Because of this, I'd like to revise our plan, and leave Java layout
constants as they are now (e.g. unaligned) in Java 18, while we fix
handling of alignment and heap segments under the hood. Given the
timeframe, this seems the most sensible choice.
If you are interested in more details, please continue reading below.
The issue in [2] revealed that, while on x64 platform we can rely on the
first element of an array T[], for any T to be 64-bit aligned, that is
not the case in x86. The issue has to do with how array object headers
are laid out. The layout of a Java array is typically defined as follows
(see [3])
1. 4-byte mark
2. 4/8-byte class pointer
3. 4-byte length
4. optional padding
5. elements
Now, in x64 platforms, the class pointer in (2) is typically 64-bits.
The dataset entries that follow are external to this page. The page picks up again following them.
| Crystal | Symmetry | Case | Functional | Remark | ε_s | observed |
|---|---|---|---|---|---|---|
| zinc-blende GaN | F-43m | +3% shear strain between [110] and [001] | PBEsol+D3(BJ) | - | 10.3 | unstrained GaN (zincblende, F-43m): static permittivity 9.4 (300 K) |
| Li2AcBSe3S | Cm | - | r2SCAN | - | 11.4 | - |
| KSc2NbO6 | R3 | on the lattice of KLu2NbO6 | r2SCAN | - | 24.0 | - |
| LuInV2O8 | I-4m2 | - | PBEsol | - | 14.5 | - |
| SrAl2O4 | C2 | +1.5% biaxial strain in the (010) plane, other dimensions held | r2SCAN | - | 11.9 | - |
| Cd4MgS4Se | R3m | +0.8% biaxial strain in the (11-20) plane | r2SCAN | doubtful | 8.7 | - |
| Ca2SiF8 | C2/m | - | r2SCAN | - | 6.3 | - |
| RbGaC2O6 | R-3 | on the lattice of RbAlC2O6 | r2SCAN | - | 6.4 | - |
| KGaPH | P3m1 | - | PBEsol | - | 10.0 | - |
| MgAg2SiSe4 | Pmn2_1 | - | r2SCAN | - | 8.4 | - |
| MgCdGe2P3As | P1 | +3% uniaxial strain along [010] | r2SCAN | - | 12.5 | - |
| SrV2PdO8 | P-3 | - | r2SCAN+D3(BJ)-ATM | - | 15.2 | - |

Calculated properties

PBEsol+DMFT run on GaCoLuO4 in Cm finished: calculated E_gap = 2.46 eV
HSE06 run on Al7N2P5 in I-4m2, using the Ga7N2P5 cell parameters finished: calculated E_gap = 1.70 eV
First-principles data

Crystal  Space group  Theory  Remark  Result
TiNb2C  P63/mmc  DFT (PBEsol)  without LO-TO splitting  highest phonon wavenumber at q = 0 (without LO–TO splitting) 630 1/cm
NaInSe2  R-3m  HSE06@PBE  -  computed band gap Eg 1.78 eV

1. clean GaN(0001)-(2×2) with Ga adatoms, neutral Be atom on Ga's site, 1.05 nm² slab cell: HSE06-D3(BJ)//r2SCAN+rVV10 (remark: r2SCAN+rVV10 missed its lab check; the polar slab has an unscreened field) segregation energy from the fifth atomic layer to an adatom's place (negative if favourable) 1.69 eV, segregation energy from the fifth atomic layer to the top atomic layer (a threefold site) (negative if favourable) -0.74 eV, relative energy of the impurity in the third vs. the fifth atomic layer (negative if the third is more stable) -0.18 eV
a thermal average over PBEsol's bands (fitted to HSE06's, with spin-orbit coupling) predicts that Ag₂HgSiSe₃S in Cm, monoclinic has a hole conductivity effective mass (HSE06 bands) of 0.816 m0.

a thermal average over PBEsol's bands (fitted to HSE06's) predicts that MoS₂ (molybdenum disulfide) in P6₃/mmc, hexagonal (carriers: holes) has a hole conductivity effective mass (HSE06 bands) of 0.632 m0.

a thermal average over PBEsol's bands (fitted to HSE06's) gives SiP (silicon phosphide) in P4₂/m, tetragonal (carriers: holes) a hole conductivity effective mass (HSE06 bands) of 0.389 m0.

a thermal average over PBEsol's bands (fitted to HSE06's, with spin-orbit coupling) gives LiZrPtIn in F-43m, cubic (carriers: holes) a hole conductivity effective mass (HSE06 bands) of 0.894 m0.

First-principles data

| Formula | Symmetry | Theory | Computed smallest direct gap [eV] | experiment |
|---|---|---|---|---|
| LaNbO4 | I41/a | HSE06 | 5.949 | LaNbO4 (monoclinic fergusonite, C2/c): band gap = 4.35 eV (powder, UV-vis diffuse reflectance) |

Calculated properties

Compound	Symmetry	Case	Method	Remark	Result	experimental value
AlAs2In3Sb2	Fmm2, No. 42	-	r2SCAN+D3(BJ)	doubtful: the gap is so narrow that the bands may be inverted	electron effective mass m* 0.03 m_e	-
thortveitite-type O7Sc2Si2(110) surface	-	15.4 Å thick film	LDA	-	ionization energy 7.37 eV	-
scandium aluminum arsenide Sc2AlAs3	Immm, No. 71	(001) facet, 5.7 Å thick film	PBE	-	specific surface energy 1.26 J/m²	-
scandium oxide Sc2O3	R-3c, No. 167	-	MACE-MPA-0+D3(BJ) (machine-learned potential)	-	volume 11.7 Å³/atom	Sc2O3 (Ia-3): volume 11.92 Å³/atom (diffraction)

DFT results

Crystal	Space group	System	Theory	Remark	Result
Al2 Cu1 Nb1	P4/mmm, #123	neutral Cu vacancy defect, cell size N_atoms = 32	DFT (r2SCAN)	-	electronic DOS in a window of about ±0.4 eV centered on the Fermi energy 0.285 states/eV per atom
Ta2Pd3	I4/mmm	W substituting for Ta, 1 in 10	DFT-PBEsol	-	electronic DOS in a window of about ±0.4 eV centered on the Fermi energy 0.674 states/eV per atom
N2 O1 Sn1 Ti4	P-6m2, #187	neutral N self-interstitial, cell size N_atoms = 32	TM	-	electronic DOS in a window of about ±0.4 eV centered on the Fermi energy 0.475 states/eV per atom
Co1 In1 Ni1 Sb1	Pmma, #51	-	DFT (LDA)	-	electronic DOS in a window of about ±0.4 eV centered on the Fermi energy 0.727 states/eV per atom; spin polarization near E_F -31.29 %; highest spin moment of any atom 0.917 μB
KBa3Nb4O12	P4/mmm	-	rev-vdW-DF2	-	electronic DOS in a window of about ±0.4 eV centered on the Fermi energy 0.229 states/eV per atom
TaCo2Al	Fm-3m	Sr substituting for Ta, 1 in 8	rev-vdW-DF2	-	electronic DOS in a window of about ±0.4 eV centered on the Fermi energy 0.605 states/eV per atom; spin polarization near E_F 9.63 %; net μ_spin per cell 12.19 μB; highest spin moment of any atom 0.870 μB
S8 Ta1 W3	Imm2, #44	neutral W vacancy defect (site 2 of 2), cell size N_atoms = 24	r2SCAN+D3(BJ)	-	electronic DOS in a window of about ±0.4 eV centered on the Fermi energy 0.213 states/eV per atom
C1 Cr3 N5 Ti3	P3m1, #156	neutral N vacancy defect (site 4 of 5), cell size N_atoms = 48	DFT-PBEsol	not the ground state; doubtful	electronic DOS in a window of about ±0.4 eV centered on the Fermi energy 0.580 states/eV per atom; spin polarization near E_F 11.44 %; net μ_spin per cell 10.64 μB; highest spin moment of any atom 2.054 μB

This means that the header part of an array is 16 bytes in total, which
in turn means that the first element of the array is always 8-byte
aligned (because all heap objects are at least 8-byte aligned,
regardless of platform, see [4]).
What about x86? Well, in x86 the class pointer is only 4 bytes, which
means the header is 12 bytes. This gives a 32-bit VM more options: if
the array is a int[], a VM might just store that element at offset 12,
as that offset is 4-byte aligned. But if the array is a long[], the VM
needs to insert some padding, so that the first element of the array
will be at least 8-byte aligned (otherwise atomic operation will fail).
This logic is reflected in [5], where the VM makes sure that for long[]
and double[], elements are always (regardless of 32 vs. 64 bits) stored
at offsets that are 64-bit aligned.
This obviously creates an asymmetry: we could create a memory segment
backed by a double[], copy its elements into a segment backed by a
byte[], and then try to retrieve 64-bit aligned double values from the
second memory segment. This operation will succeed on 64-bit platforms
(as byte[] and double[] have same alignment constraints there), but will
fail spuriously on x86 platforms. But this is not just about 32bit vs
64bit - other VM implementations might have different opinion on what
alignment of array elements should be, and enhancements such as those
proposed by Project Lilliput [6] can have profound implications in this
area.
Where does this leave us? Checking for alignment is definitively useful
to prevent bugs - but the simple check carried out by the memory segment
API ends up *leaking* implementation decisions as to how array elements
are laid out. Ideally we'd like to have an API whose failures are
predictable, so the status quo isn't great. Note that the real issue
here is not whether layout constants should be aligned or not - or what
their alignment (if any) should be. The real issue is that the memory
segment API does not enforce alignment in all situations, especially
around memory copy. It is in fact possible to copy elements from a
segment backed from an array that has _more_ alignment constraints into
a segment backed by an array that has _less_ alignment constraints, w/o
errors, which is a potential source of (alignment) bugs.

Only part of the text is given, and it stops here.